Thinking about infrastructure waves, so thinking just to help you, the dark blue is water treatment renewals.
That’s treatments, so what does that graph show you jump out of here, that graph. There are two things that you should notice on that.
So what is this? Cause this is now. What do you think this is?
No. Backlog. It’s not backlogged. It’s not real. Okay. That’s poor information. Because they don’t have $70 million worth of water or wastewater or renewals to do this year.
What they’ve got is a whole heap of pipes in their asset management information system, where they don’t have decent age data and material types of and they haven’t fixed the data up. Okay? Yes.
[Theuns commented that they did some modeling and they discovered quite a few years that the install and ages were not correct]So, they haven’t fixed that, have they Theuns? Because it’s showing up on a graph that they published publicly that I can get hold of.
So, here’s your first tip, when you see something like that, put on your, is that real hat? No.
They’re not going to have that much of the network all landing at the same time. That’s poor data.
So, the first thing you do when you do these sorts of things, and for asset management strategies, do the data check. Do the reality check. Do the data scrub.
This is the second thing that you should have noticed, what’s that? I just told you about that a few minutes ago, that’s treatment renewals.
So, Dunedin City has just spent in the last decade around about $700 million on wastewater and water treatment upgrades.

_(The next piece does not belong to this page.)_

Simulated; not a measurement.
{"formula": "MnCo", "space_group": "Cm", "property": "electric field gradients and quadrupole couplings", "method": {"name": "r²SCAN", "program": "dft", "known_error": "In our tests on 74 crystals, none a known magnet or with a U, 83 quadrupole couplings lay typically 10% from the measured ones, but small ones can be far off, and in four salts with nearly degenerate d orbitals Fe's Mössbauer splittings were mostly 1.6 to 3 times too large."}, "notes": ["The gradients are for atoms at rest. Vzz is the tensor's principal value of largest size. A coupling is the size of eQVzz/h, for the isotope's tabulated quadrupole moment Q (Stone, IAEA, INDC(NDS)-0833, 2021). A site's number counts its element's sites in the structure's order.", "The gradients are those of the magnetic state, whose order, uneven filling of the orbitals or slight distortion can give a site a gradient or an asymmetry that the structure's symmetry forbids. Where it makes a site's atoms differ, the largest is given. An NQR line leaves out the hyperfine field of that order, which would split it.", "The remaining notes are on the crystal's structure and ground state.", "r²SCAN puts the magnetic metals Cr, Fe and Co too low in energy beside many of their compounds, so one that has been made can seem unstable, most of all where that element is among its competing phases.", "r²SCAN can give a metal moments that are too large, or that the real one lacks, and can choose the wrong order.", "r²SCAN's large moments on Mn made several metals' volumes over 5% too large in our tests."], "caution": "Some of these results are doubtful; see the notes after them.", "structure": {"cell": {"a": 8.949, "b": 2.936, "c": 5.917, "beta": 109.33}, "sites": [["Mn", "2a", 0, 0, 0], ["Mn", "2a", 0.0034, 0, 0.5116], ["Mn", "2a", 0.3275, 0, 0.1711], ["Co", "2a", 0.3169, 0, 0.6616], ["Co", "2a", 0.6653, 0, 0.3408], ["Co", "2a", 0.6674, 0, 0.8364]], "relaxed_in": "r²SCAN", "starting_structure": "a calculated one from the Alexandria database"}, "values": {"sites": {"Mn1": {"Vzz_1e21_V_per_m2": -0.14, "asymmetry": 0.57, "isotope": "55Mn", "quadrupole_coupling_size_MHz": 1.15, "highest_NQR_line_MHz": 0.328}, "Mn2": {"Vzz_1e21_V_per_m2": 0.46, "asymmetry": 0.56, "isotope": "55Mn", "quadrupole_coupling_size_MHz": 3.64, "highest_NQR_line_MHz": 1.04}, "Mn3": {"Vzz_1e21_V_per_m2": -1.53, "asymmetry": 0.55, "isotope": "55Mn", "quadrupole_coupling_size_MHz": 12.2, "highest_NQR_line_MHz": 3.49}, "Co1": {"Vzz_1e21_V_per_m2": -3.63, "asymmetry": 0.89, "Vzz_axis": "towards a neighbouring Mn", "isotope": "59Co", "quadrupole_coupling_size_MHz": 36.9, "highest_NQR_line_MHz": 7.23}, "Co2": {"Vzz_1e21_V_per_m2": 2.09, "asymmetry": 0.19, "Vzz_axis": "at 45° to its shortest bond (to Co)", "isotope": "59Co", "quadrupole_coupling_size_MHz": 21.2, "highest_NQR_line_MHz": 4.53}, "Co3": {"Vzz_1e21_V_per_m2": 1.84, "asymmetry": 0.03, "Vzz_axis": "at 44° to its shortest bond (to Co)", "isotope": "59Co", "quadrupole_coupling_size_MHz": 18.7, "highest_NQR_line_MHz": 4.0}}}, "ground_state": {"method": "r²SCAN", "program": "dft", "energy_above_hull_meV_per_atom": 100, "magnetic_order": "antiferromagnetic"}, "notes_on_the_results": {"notes": ["By Löwdin's projections, Co1's d orbitals hold 7.76 electrons, and dxy + dx²−y² − (dxz + dyz)/2 − dz² is −0.06, with z along the axis of Vzz; Co2's d orbitals hold 7.82 electrons, and dxy + dx²−y² − (dxz + dyz)/2 − dz² is +0.04, with z along the axis of Vzz; Co3's d orbitals hold 7.81 electrons, and dxy + dx²−y² − (dxz + dyz)/2 − dz² is +0.04, with z along the axis of Vzz. These counts move charge from anions to cations, so they compare only between sites with like neighbours, and to about 0.03 electron. A positive imbalance makes Vzz more positive, but uneven p orbitals, which aren't counted, often outweigh it.", "At Mn1, Mn2 and Mn3, a coarser mesh of k-points may change the gradient by up to a quarter, or by 0.04 × 10²¹ V/m² where it is small.", "Where the asymmetry is near 1, Vzz's sign and axis say little.", "The remaining notes are on the crystal's structure and ground state.", "The crystal's relaxation moved far from the starting structure.", "Another structure of this formula, one from the Materials Project in space group Pm-3m, lies 30 meV per atom below the crystal."]}, "run_times": {"this_property": ["r²SCAN single point with electric field gradients, 2 runs (12 atoms, spin-polarised): 4.3 min (594 k-points) and 8.7 min (1,248 k-points) on 16 vCPUs (Intel Xeon).", "r²SCAN single point (12 atoms, 594 k-points, spin-polarised): 3.7 min on 16 vCPUs (Intel Xeon).", "Together these used 4.5 vCPU-hours."]}}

Okay, 450 for the wastewater, about 200 for the water. And that is the replacement of process trains.
You don’t have to replace everything when you do because there are several kinds of stuff, the big tanks and that will all survive. That’s process train replacement. And it’s a big lump.

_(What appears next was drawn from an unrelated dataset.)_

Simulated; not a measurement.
{"material": "I4/mmm SrGa₄(112) on Pnnm PtGe₂(101)", "family": "joints between two conductors", "design": {"substrate": "PtGe2", "film": "SrGa4", "fit": 1}, "method": "One abrupt interface between two stoichiometric slabs in vacuum, at 0 K, with the film strained to the substrate. Indices are on the axes of each space group's standard setting. Each crystal was relaxed beforehand in r²SCAN+rVV10 in VASP. The learned potential PET-MAD ranked its faces and endings, and with D3 chose the arrangement, and but for magnetic metals and some other magnets set the film's thinning and inner displacements and each slab's far face, which DFT holds as they are. r²SCAN+rVV10 in our DFT code (PAW, 480 eV, dipole correction) relaxed up to 6 Å on each side of the interface, and the same atoms of each slab alone, for up to three pairs of endings. The values are those of the pair with the highest work of separation less the cost of its two cuts, which is the potential's less what the bare slabs gain in DFT.", "check_against_measurements": {"summary": "The works were compared with published values for 30 pairs. The 6 pairs of solid elements, whose values rest on estimated surface energies, were 0.27 J/m² off (root mean square), but the 24 of a metal on a carbide, nitride or boride, mostly measured as liquid drops and then raised by 28% (the median by which the solid metals' calculated surface energies exceed their liquids' measured surface tensions), were 1.3 J/m² too high on average, and their differences hardly beat predicting none (1.15 against 1.26 J/m²). The work functions of 41 faces, nearly all of elements, were 0.31 eV off, and 0.11 eV too low on average. Works between other compounds, and the distance, are unchecked. About a fifth of the library was added after this comparison: most of its magnets, ordered alloys and semimetals, every crystal of over 24 atoms, and those with Pr, Nd or a noble gas.", "properties": {"work of separation": {"bar": "missed, with an error in a change of 1.18 J/m², against a bar of 0.45 and 1.44 for predicting no change", "least_change_taken_as_resolved": "1.45 J/m²"}, "contact potential": {"bar": "missed, with an error in a change of 0.41 eV, against a bar of 0.30 and 0.82 for predicting no change", "least_change_taken_as_resolved": "0.45 eV"}}}, "warnings": ["Nothing tests how far the two crystals would react in time, or whether this interface could be grown. Other faces, endings or oxygen contents can give very different values."], "substrate": {"formula": "PtGe2", "space_group": "Pnnm", "lattice_lengths_A": [5.759, 6.216, 2.939], "face": "(101)", "cells_in_the_ending": 1, "outer_planes_before_relaxing": "Ge₂, Pt₂ at 0.4 Å, Ge₂ at 0.9 Å, Ge₂ at 2.6 Å", "on_the_relaxed_bare_face": "each element's outermost atom lies at a depth of 0.0 Å for Ge and 0.4 Å for Pt", "bare_work_function_eV": 4.76}, "film": {"formula": "SrGa4", "space_group": "I4/mmm", "lattice_lengths_A": [4.405, 4.405, 10.643], "face": "(112)", "cells_in_the_ending": 1, "outer_planes_before_relaxing": "Ga, SrGa₂ at 0.6 Å, Ga at 1.3 Å, Ga at 2.7 Å", "on_the_relaxed_bare_face": "each element's outermost atom lies at a depth of 0.0 Å for Ga and 0.4 Å for Sr", "note": "The lattice lengths are the unstrained crystal's, and the bare levels the strained film's.", "bare_work_function_eV": 3.83}, "fit": "1 cell of SrGa₄(112) on 1 of PtGe₂(101), with [11-1] along [010], in 40.2 Å² and 55 atoms; the film is strained by +3.8% and +0.8% in the plane and −1.1% along its normal", "values": {"work_of_separation_J_per_m2": 1.99, "shortest_distance_across_A": 2.49, "contact_potential_eV": -0.92}, "standard_errors": {}, "definitions": {"work_of_separation_J_per_m2": "The energy to part the interface into two relaxed slabs, with the film still strained.", "shortest_distance_across_A": "The shortest distance between an atom of the substrate and one of the film.", "contact_potential_eV": "The film's work function less the substrate's, on the bare faces that join."}, "search": ["the learned potential PET-MAD, with D3's dispersion, relaxed 32 placings, and has a work of separation of 1.96 J/m² for this one", "PtGe₂ ends, before relaxing and in one cell of its face, in Ge₂, Pt₂ at 0.4 Å, Ge₂ at 0.9 Å, Ge₂ at 2.6 Å", "SrGa₄ ends, before relaxing and in one cell of its face, in Ga, SrGa₂ at 0.6 Å, Ga at 1.3 Å, Ga at 2.7 Å"], "other_endings": [], "bonding": "shortest distance across 2.49 Å (Ga–Ge, the film's atom first); contacts within 1.17 times their covalent radii and 0.7 Å of both atoms' shortest: Ga–Ge 7.5 per nm² at 2.49–2.66 Å, Ga–Pt 5.0 per nm² at 2.50–2.62 Å, Sr–Ge 2.5 per nm² at 3.11 Å", "structure": {"cell_A": [[6.216, 0.0, 0.0], [0.0, 6.465, 0.0], [0.0, 0.0, 38.4]], "symbols": "Ge Ge Pt Pt Ge Ge Ge Ge Pt Pt Ge Ge Ge Ge Pt Pt Ge Ge Ge Ge Pt Pt Ge Ge Ge Ge Pt Pt Ge Ge Ga Sr Ga Ga Ga Ga Sr Ga Ga Ga Ga Sr Ga Ga Ga Ga Sr Ga Ga Ga Ga Sr Ga Ga Ga", "substrate_atoms": 30, "positions_from_the_learned_potential_A": [[2.3, 4.62, 6.95], [0.83, 1.39, 6.95], [0.06, 5.57, 7.3], [3.07, 2.34, 7.3], [3.97, 0.02, 7.42], [5.38, 3.25, 7.42], [2.3, 3.18, 9.48], [0.81, 6.41, 9.48], [6.2, 4.03, 9.82], [3.12, 0.8, 9.82], [3.92, 4.93, 10.21], [5.4, 1.7, 10.21], [2.32, 1.82, 12.0], [0.79, 5.05, 12.0], [0.0, 2.67, 12.44], [3.11, 5.9, 12.44], [3.9, 3.53, 12.88], [5.43, 0.29, 12.88], [2.32, 0.43, 14.65], [0.81, 3.68, 14.63], [0.01, 1.3, 15.05], [3.1, 4.53, 15.07], [3.91, 2.16, 15.49], [5.41, 5.39, 15.48], [2.35, 5.5, 17.34], [0.9, 2.22, 17.21], [0.02, 6.4, 17.64], [3.16, 3.15, 17.71], [3.91, 0.79, 18.17], [5.5, 3.96, 17.94], [2.27, 5.27, 31.45], [0.94, 2.04, 31.07], [4.05, 3.47, 31.04], [4.04, 0.61, 31.04], [5.97, 5.27, 30.67], [3.49, 2.04, 28.87], [2.36, 5.27, 28.26], [5.46, 0.36, 28.42], [5.46, 3.72, 28.42], [1.21, 2.04, 27.75], [5.06, 5.28, 26.32], [3.97, 2.04, 25.68], [0.86, 3.67, 25.68], [0.87, 0.41, 25.68], [2.88, 5.27, 25.05], [0.43, 1.99, 23.65], [5.57, 5.24, 23.07], [2.5, 0.46, 23.04], [2.45, 3.55, 23.13], [4.5, 2.12, 22.29], [2.07, 5.14, 21.17], [1.09, 1.99, 20.31], [4.02, 3.71, 20.16], [4.05, 0.24, 20.6], [6.17, 5.38, 19.93]], "relaxed_positions_A": [[2.3, 4.62, 6.95], [0.83, 1.39, 6.95], [0.06, 5.57, 7.3], [3.07, 2.34, 7.3], [3.97, 0.02, 7.42], [5.38, 3.25, 7.42], [2.3, 3.18, 9.48], [0.81, 6.41, 9.48], [6.2, 4.03, 9.82], [3.12, 0.8, 9.82], [3.92, 4.93, 10.21], [5.4, 1.7, 10.21], [2.32, 1.82, 12.0], [0.79, 5.05, 12.0], [0.0, 2.67, 12.44], [3.11, 5.9, 12.44], [3.9, 3.53, 12.88], [5.43, 0.29, 12.88], [2.32, 0.41, 14.65], [0.8, 3.67, 14.63], [0.01, 1.29, 15.04], [3.11, 4.51, 15.07], [3.9, 2.14, 15.51], [5.42, 5.38, 15.47], [2.37, 5.51, 17.32], [0.89, 2.24, 17.23], [0.03, 6.42, 17.63], [3.15, 3.16, 17.71], [3.91, 0.81, 18.18], [5.51, 3.98, 17.93], [2.32, 5.34, 31.48], [0.99, 2.11, 31.09], [4.1, 3.54, 31.07], [4.1, 0.68, 31.07], [6.02, 5.34, 30.7], [3.54, 2.11, 28.89], [2.41, 5.34, 28.28], [5.51, 0.43, 28.45], [5.51, 3.79, 28.45], [1.26, 2.11, 27.77], [5.12, 5.34, 26.34], [4.03, 2.11, 25.7], [0.92, 3.74, 25.71], [0.92, 0.48, 25.7], [2.94, 5.34, 25.07], [0.44, 2.05, 23.65], [5.59, 5.29, 23.1], [2.52, 0.51, 23.05], [2.46, 3.61, 23.15], [4.49, 2.2, 22.28], [2.05, 5.2, 21.2], [1.11, 2.04, 20.32], [3.99, 3.79, 20.11], [4.05, 0.28, 20.61], [6.17, 5.44, 19.92]], "largest_force_eV_per_A": 0.013}, "run_times": ["structure search with the learned potential PET-MAD and D3 (55 atoms): 163 s on 16 vCPUs (Intel Xeon).", "r²SCAN+rVV10 relaxation of a slab in our DFT code, 3 runs (25 to 55 atoms): 43 to 243 s each on 16 vCPUs (Intel Xeon).", "r²SCAN+rVV10 single point of a slab in our DFT code, 3 runs (25 to 55 atoms): 33 to 142 s each on 16 vCPUs (Intel Xeon)."]}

And guess what it’s right where, for them, they’re showing it from 2035 to 2040. So, that’s that wave effect again.
So, they built them just in the last decade, here they are and they will be getting replaced again, around about a year.

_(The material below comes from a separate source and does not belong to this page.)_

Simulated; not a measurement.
{"formula": "SrMg2I6", "space_group": "C2/m", "property": "one free layer's structure and bands, and the energy to peel it off the crystal", "method": {"name": "r²SCAN+rVV10, with HSE06 for the gap that is marked so", "program": "dft", "known_error": "In our tests its exfoliation energies lay within the wide scatter of measurements for three crystals and 35% under the one measurement for a fourth, the gaps of 11 monolayers were on average a fifth narrower than tunnelling spectra give on a substrate (which itself narrows them), and the ionisation energies of three dichalcogenides were within 0.15 eV of the usual values on a substrate, so that with the narrow gaps their affinities came out 0.4 to 0.6 eV too large, while wide-gap BN's ionisation energy was 1.5 eV too small. Those tests were all without HSE06."}, "notes": ["The layer's other figures leave out spin–orbit coupling.", "The shortest contact between the crystal's layers is I–I.", "The layer was relaxed with about 14 Å of vacuum between its images, keeping its symmetry, and wasn't tested for distortions or unstable vibrations. Its cell is converged to about 0.3% by its stress, with any steps made between relaxations in fixed cells.", "The space group and the ground state are the bulk crystal's, as are the sizes of the errors in the later notes, though their warnings about the method hold for the layer too.", "The remaining notes are on the crystal's structure and ground state.", "The gap of a halide in r²SCAN+rVV10 is typically 25 to 35% too narrow, by our tests.", "With spin–orbit coupling a gap in r²SCAN+rVV10 is usually too narrow, so it needn't be nearer the real one than the gap without."], "caution": "Some of these results are doubtful; see the notes after them.", "values": {"exfoliation_energy_meV_per_Å2": 10.3, "exfoliation_energy_meV_per_atom": 57, "exfoliation_energy_from_a_better_stacking_meV_per_Å2": 10.9, "layer_band_gap_eV": 4.18, "layer_gap_is_direct": true, "layer_valence_top_at": "Γ", "layer_conduction_bottom_at": "Γ", "layer_band_gap_hse06_eV": 4.62, "layer_band_gap_with_spin_orbit_eV": 3.89, "layer_ionisation_energy_eV": 6.82, "layer_electron_affinity_eV": 2.64, "layer_magnetic_order": "none", "layer_thickness_between_outermost_nuclei_Å": 3.63, "layer_strain_when_freed_percent": {"least": -0.2, "greatest": 0.1}, "layer_spacing_in_the_crystal_Å": 6.99, "shortest_contact_between_layers_Å": 4.07}, "structure": {"free_layer": {"layer_group_in_its_standard_setting": "c2/m11", "cell": {"a": 4.31, "b": 11.621, "gamma": 100.69}, "columns": ["element", "x", "y", "height_Å"], "atoms": [["Sr", 0.0, 0.0, 0.0], ["Mg", 0.6711, 0.3422, -0.005], ["Mg", 0.3289, 0.6577, 0.005], ["I", 0.5693, 0.1387, -1.816], ["I", 0.8783, 0.7565, -1.701], ["I", 0.2235, 0.447, -1.633], ["I", 0.7765, 0.553, 1.633], ["I", 0.1217, 0.2435, 1.701], ["I", 0.4307, 0.8613, 1.816]], "relaxed_in": "r²SCAN+rVV10"}, "bulk_crystal": {"cell": {"a": 18.396, "b": 4.317, "c": 8.849, "beta": 101.6}, "sites": [["Sr", "2a", 0, 0, 0], ["Mg", "4i", 0.3294, 0, 0.6575], ["I", "4i", 0.1794, 0, 0.1167], ["I", "4i", 0.168, 0, 0.5711], ["I", "4i", 0.4924, 0, 0.7264]], "relaxed_in": "r²SCAN+rVV10", "starting_structure": "a calculated one from the Alexandria database"}}, "ground_state": {"method": "r²SCAN+rVV10", "program": "dft", "energy_above_hull_meV_per_atom": 31, "magnetic_order": "none"}, "notes_on_the_results": {"notes": ["By an estimate from runs of rigid layers, the crystal would gain 0.5 meV/Å² by sliding its layers to another stacking.", "Where the edges lie is less sure than the gap, since other valleys may come close.", "In HSE06, by the DFT code, at the same positions and without spin–orbit coupling, the layer's gap is 4.62 eV, direct or nearly so. The crystal's gap in HSE06 is 4.32 eV.", "In the DFT code's r²SCAN+rVV10, the layer's gap is 3.89 eV with spin–orbit coupling and 4.18 eV without."]}, "run_times": {"this_property": ["r²SCAN+rVV10 single point, 12 runs (9 atoms): from 18 s (48 k-points) to 24 s (12 k-points, cell with vacuum) on 4 vCPUs (Intel Xeon), summing to 4.1 min.", "r²SCAN+rVV10 relaxation in a fixed cell, 4 runs (9 atoms, 12 k-points, cell with vacuum): from 8 s (2 steps) to 15 s (4 steps) on 16 vCPUs, summing to 43 s.", "r²SCAN+rVV10 single point with band energies, 2 runs (9 atoms, 12 k-points, bands at 36 k-points, cell with vacuum): 15 to 25 s each on 16 vCPUs (Intel Xeon).", "r²SCAN+rVV10 single point with band energies, 2 runs (9 atoms, 12 k-points, bands at 14 k-points, cell with vacuum): 34 to 36 s each on 4 vCPUs (Intel Xeon).", "HSE06 single point with band energies (9 atoms, 10 k-points, bands at 4 k-points, cell with vacuum): 28 s on 32 vCPUs (Intel Xeon).", "HSE06 single point with band energies (9 atoms, 25 k-points, bands at 2 k-points): 12 s on 16 vCPUs (AMD EPYC).", "r²SCAN+rVV10+SOC single point with band energies, 2 runs (9 atoms, 10 k-points, cell with vacuum): 23 s (with a search for the band edges over many further k-points) and 25 s (bands at 8 k-points) on 16 vCPUs (Intel Xeon).", "Together these used 74 vCPU-minutes."]}}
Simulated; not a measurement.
{"formula": "NdMnO3", "space_group": "Pnma", "property": "effective masses", "method": {"name": "r²SCAN+U without spin–orbit coupling or phonons, as the bare bands' conductivity masses, averaged over each edge's carriers at 300 K", "program": "Our DFT code and BoltzTraP2 26.3.1", "known_error": "We have no test on magnets, whose masses depend strongly on the functional and the U."}, "notes": ["A carrier's mass is the harmonic mean over directions.", "The distance to the next band is the least at one k-point, among the states within 0.1 eV of the edge.", "A density-of-states mass is that of one band with both spins which would hold as many carriers.", "Real 4f levels, which are left out, can lie within the gap, and then take the place of a band edge.", "The moments are held in their order, which a real crystal may have lost at 300 K. Another order, even of nearly the same energy, can halve or double a heavy mass.", "These masses can depend strongly on the U, and with the same U two codes differed by a quarter in one of our tests. Real carriers in such a crystal may hop as small polarons, which are left out.", "Coordinates of k are in the reciprocal axes of the conventional cell.", "The remaining notes are on the crystal's structure and ground state.", "Nd is calculated as trivalent, with its 4f electrons held in the core, so their moment and levels are left out. Its PAW file is pslibrary's, regenerated with an added f projector that was set by agreement with VASP.", "In our tests on oxides, the gap in r²SCAN with a U missed measured ones by 0.5 eV on average, and was about as often too wide as too narrow.", "r²SCAN+U can choose the wrong magnetic order, or give one to a crystal that really has none."], "caution": "Some of these results are doubtful; see the notes after them.", "structure": {"cell": {"a": 5.852, "b": 7.594, "c": 5.436}, "sites": [["Nd", "4c", 0.071, 0.25, 0.4854], ["Mn", "4a", 0, 0, 0], ["O", "4c", 0.4769, 0.25, 0.5907], ["O", "8d", 0.1838, 0.5456, 0.7145]], "relaxed_in": "r²SCAN+U (U = 1.7 eV on Mn)", "starting_structure": "a measured one from the Crystallography Open Database"}, "values": {"electron_mass_mₑ": 1.1, "electron_masses_by_direction_mₑ": {"along b": 0.47, "along a": 3.3, "along c": 3.8}, "electron_density_of_states_mass_mₑ": 1.3, "effective_density_of_conduction_states_at_300_K_per_cm3": 3.8e+19, "conduction_bottom_at": "Γ", "distance_to_the_next_conduction_band_of_its_spin_eV": 1.05, "distance_to_the_conduction_bottom_of_the_other_spin_eV": 2.07, "hole_mass_mₑ": 2.3, "hole_masses_by_direction_mₑ": {"along b": 2.0, "along a": 2.4, "along c": 2.8}, "hole_density_of_states_mass_mₑ": 2.6, "effective_density_of_valence_states_at_300_K_per_cm3": 1.1e+20, "valence_top_at": "near k = (0, 0, 0.21)", "distance_to_the_next_valence_band_of_its_spin_eV": 0.59, "distance_to_the_valence_top_of_the_other_spin_eV": 1.8}, "ground_state": {"method": "r²SCAN+U", "program": "our DFT code", "energy_above_hull_meV_per_atom": 0, "magnetic_order_without_4f_moments": "ferromagnetic"}, "notes_on_the_results": {"notes": ["The gap of these bands, 0.18 eV, is well under HSE06's, 1.51, but HSE06 can overstate the gaps of such compounds, so either may be the nearer.", "The real crystal may be a metal, without these band edges.", "The remaining notes are on the crystal's structure and ground state.", "The gap depends on the magnetic order: on the k-points of the final runs in r²SCAN+U, an order with opposed spins at +5.6 meV per Mn has a gap about 1.1 eV wider than the given order's."]}, "run_times": {"this_property": ["Our DFT code, r²SCAN+U single point with band energies, 7 runs (20 atoms, 160 k-points, spin-polarised): from 12 s (bands at 2 k-points) to 43 s (bands at 320 k-points) on 16 vCPUs (AMD EPYC), summing to 3.3 min.", "BoltzTraP2, band interpolation and Boltzmann transport (20 atoms, 6 bands, 561 irreducible k-points): 24 s on 4 vCPUs (AMD EPYC).", "Together these used 55 vCPU-minutes."]}}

So, when you’re trying to do those forward projections, that’s a big lump of money. And so, that has impacts on some of the other stuff they might want to do.
So, the other thing is, they smoothed their data through and it’s basically, you can say, setting it at about $20 million a year that they’ve got to spend.
Now the bad news for them as they recently built a lovely big Rugby Stadium in Dunedin, that cost them $300 million and they took on a lot of debt to do it.
They don’t have $20 million a year to fix utilities so they’ve got some problems there, but at least they know the size of the problem and can start making some decisions about it.
The first thing they need to do clearly is to fix up their data.
New Zealand Infrastructure Construction Waves – A Closer Look
FEATURED IMAGE CREDIT: Bernard Spragg NZ via Flickr Creative Commons License. The photo has been edited to suit website requirement.
[…] the government, it needs to consider a consistent stance on its asset management strategy, which is essential for the country’s economic […]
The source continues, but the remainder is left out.